In the wake of deadly terrorist attacks in Paris in November 2015 and Nice last July, tourists are staying away from the French capital—and museums are feeling the effects.
The Musée du Louvre, the world’s most visited art museum, attributed its 15% drop in attendance (from 8.6 million in 2015 to 7.3 million in 2016) to the “backdrop of a sharp fall in the number of foreign tourists”. Visitor numbers were down by 13% at the Musée d’Orsay (from 3.4 million to just under 3 million) and 10% at the Château de Versailles (from 7.4 million to 6.7 million). All three institutions are reporting multi-million euro losses linked to the slump—part of an estimated €1.5bn in lost business suffered by the wider region in 2016.
These shortfalls are compounded by the fact that museums have had to spend additional money to update security after the French president declared a nationwide state of emergency in the wake of the attacks. Versailles lost around €5m in ticket sales last year, but spent almost €1m on additional security; the Musée d’Orsay lost €4m and spent €1m on security (though it also received a €2m government grant for security improvements).

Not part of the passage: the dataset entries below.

At the r2SCAN+rVV10 level, C7H6Cl4N2O2 (Cc) shows a splitting of the top two valence bands of 0.00 eV.

At the r²SCAN level, UPa3Cs2O12 (R-3m, #166) shows a per-atom electron population of the occupied Cs(5p) states of 6.0, an EF-referenced center of mass of the occupied Cs 5p partial DOS of -6.79 eV, a per-atom electron population of the occupied Pa(6d) states of 1.6, an EF-referenced center of mass of the occupied Pa 6d partial DOS of -2.74 eV, a per-atom electron population of the occupied Pa(5f) states of 1.5 and an EF-referenced center of mass of the occupied Pa 5f partial DOS of -1.51 eV.

At the r²SCAN level, La5RuZn2 (Pbam) shows an interband contribution to ε2 at 3 eV of 11 and an interband contribution to ε2 at 5 eV of 5.8.

According to r2SCAN+rVV10, ZrOF2 (Pca21, #29) has a cell volume per atom of 12.2 Å3/atom.

At the HSE06 level, FeCdLi2F6 (P1, #1) shows a calculated Eg of 2.63 eV.

According to r²SCAN, AlIn2Ag4Sr (R-3m, #166) has a per-atom electron population of the occupied Al(3p) states of 2.4 and an EF-referenced center of mass of the occupied Al 3p partial DOS of -3.84 eV.

At the r²SCAN level, Sn2ZnMg3 (Ibam, #72) shows a colour parameter L* of 86, a color coordinate a* of -4, a CIELAB b* (+ yellow, − blue) of -3 and a colour coordinate C* (CIELAB) of 5.

At the HSE06 level, Cu2Sr3O6 (I4/mmm, #139) shows a calculated Eg of 0.74 eV.

According to r2SCAN+U+rVV10, NiBr3 (R-3, #148) has a nickel 3d density of states at the Fermi energy per eV per nickel atom of 0.37 and a bromine 4p density of states at the Fermi energy per eV per bromine atom of 1.11.

According to r2SCAN+rVV10, SrCuSbSe3 (P21/m) has a per-atom electron population of the occupied Cu(3d) states of 9.8, a mean energy of the filled copper 3d states measured from the valence band edge of -2.03 eV, a per-atom electron population of the occupied Sb(5s) states of 2.0, a mean energy of the filled antimony 5s states measured from the valence band edge of -8.67 eV, a per-atom electron population of the occupied Sb(5p) states of 2.3 and a per-atom electron population of the occupied Se(4p) states of 4.9.

According to r²SCAN, Sn2NiMg8 (Immm, #71) has a formation energy per atom of -0.10 eV/atom.

At the r2SCAN+U level, MoPaFeO6 (P-31c, #163) shows a cell volume per atom of 12.2 Å3/atom.

At the r2SCAN+rVV10 level, Y3CeK4Se8 (R-3m, #166) shows a net spin moment of 0.06 μB/atom.

At the r2SCAN+rVV10 level, Na2LaCeSe4 (P2/m) shows a cell volume per atom of 27.7 Å3/atom.

At the r²SCAN level, PrSF (P4/nmm, #129) shows an effective mass of conduction electrons within the a–b plane of 0.31 mₑ and an electron effective mass along c of 0.93 mₑ.

At the HSE06 level, CrCuLiF6 (C2/c, #15) shows a calculated Eg of 3.80 eV.

According to r2SCAN + spin-orbit coupling, Ga2BiS4 (P4/nnc, #126) has a valence-band spin splitting of 0.00 meV, a valence-band spin-splitting constant of 0.00 eV Å, a conduction-electron spin splitting of 0.00 meV and a spin-splitting coefficient αCB of 0.00 eV Å.

According to r2SCAN+U, MnMg2K3F9 (P-3m1, #164) has a CBM effective mass of 0.54 mₑ.

At the r²SCAN level, MnIr5Al6 (Cmmm) shows a net spin moment of 0.00 μB/atom.

According to r²SCAN, Bi2NbTi5 (P-4m2, #115) has a stiffness coefficient c11 of 229 GPa, a stiffness coefficient c12 of 51.2 GPa, a stiffness coefficient c13 of 62.8 GPa, a stiffness coefficient c33 of 228 GPa, a stiffness coefficient c44 of 36.8 GPa and a stiffness coefficient c66 of 34.6 GPa.

At the r²SCAN level, Co6NiAs4 (P-6m2) shows a stiffness coefficient c11 of 278 GPa, a stiffness coefficient c12 of 126 GPa, a stiffness coefficient c13 of 116 GPa, a stiffness coefficient c33 of 211 GPa and a stiffness coefficient c44 of 62.3 GPa.

According to r²SCAN, Au2ScLa3 (Ibam, #72) has a plasma frequency of 2.68 eV, a vF,rms of 2.87 ×10⁵ m/s, a product of resistivity and mean free path of 20.6 ×10⁻¹⁶ Ω m², a min. plasma freq. of 2.26 eV, a ħω_p (max) of 2.96 eV and an electrical resistivity times electron mean free path (ρ·λ) for transport along the best axis of 17.7 ×10⁻¹⁶ Ω m².

At the r2SCAN+U level, Co2OF3 (Imma, #74) shows a saturation magnetic polarisation Js of 0.18 T.

At the r²SCAN level, PtCoY2Si4 (Amm2, #38) shows a density of states at the Fermi energy of 0.41 per eV per atom.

“The problem isn’t the attacks in themselves but the state of emergency,” says the French art critic Didier Rykner. “The Americans and Japanese are no longer insured in the same way and the embassies warn people not to go to France.” In December, the French parliament voted to extend the heightened security measures for the fifth time in order to cover the presidential campaign season.
But all is not doom and gloom. Versailles is expecting to receive “a small advance” from the government to help finance its 28 new guards, and attendance is bouncing back, according to Thierry Gausseron, the palace’s general administrator. The extra security has also enabled staff to open around 15 rooms to the public for the first time. “There are fewer people but there is more to see,” Gausseron says. “We hope quality and content will bring people back.”
The Louvre is also concentrating on improving the visitor experience. While attendance declined in 2016, satisfaction levels rose: almost 70% of visitors said they were “very satisfied” with the museum, compared with 53% the previous year. The museum attributes the rise to online ticketing and the €53.5m refurbishment of its I.M. Pei-designed Pyramid entrance.
The Louvre predicts it will take three years for attendance to return to its previous record levels, based on a similar drop in tourism in Paris after the September 11 attacks in New York in 2001. But expensive loan exhibitions such as Vermeer and the Masters of Genre Painting, which opens on 22 February (until 22 May), remain a priority.
“Everyone has to reduce their operations, but it is essential to maintain the quality of the shows because they drive the crowds more than ever,” says Laurent Le Bon, the director of the Musée Picasso Paris. The museum’s Picasso: Sculptures exhibition last summer was one of the most popular in its history, drawing 345,000 visitors, despite an overall decline of around 10% in attendance for the year. Meanwhile, some institutions have bucked the downturn entirely: the Centre Pompidou drew 9% more visitors in 2016 than in 2015, thanks to a loyal French following and crowd-pleasing exhibitions such as Magritte: La Trahison Des Images, which closed in January.
Looking ahead, institutions are trying to make up for budgetary shortfalls—and to engage potential visitors—by sending their collections on tour. The Musée d’Orsay plans to lend works to exhibitions in Taipei, Tokyo and Milan this year, while the Louvre is banking on major travelling shows in the US and China, with Japan and Latin America to follow. “The collections are our best ambassadors,” a spokeswoman says.
Some hope the attendance squeeze will also embolden museums to double down on their role as educational institutions, not tourist attractions. “Is a museum measured by the number of visitors it receives or the quality of what it presents?” Didier Rykner says. “Museums should focus on their job, to make beautiful exhibitions.”
Belgian museums lost one third of visitors in 2016Museums in Brussels closed for three days last March during a citywide lockdown after coordinated terrorist bombings killed 31 people. The Royal Museums of Fine Arts of Belgium lost around a third of its visitors in the immediate aftermath, a spokesman says. Total attendance figures for the six-museum complex reflect a similar trend throughout 2016: around 500,000 visitors came last year, compared to more than 750,000 in 2015. This translated into a loss of €1.2m in ticket sales and shop revenue. The federal government gave £50,000 to reinforce museum security in the first half of the year but has rejected a request to limit planned budget cuts to staff. Despite a difficult year, “we strongly believe that our museums are a powerful weapon against intolerance”, the spokesman says.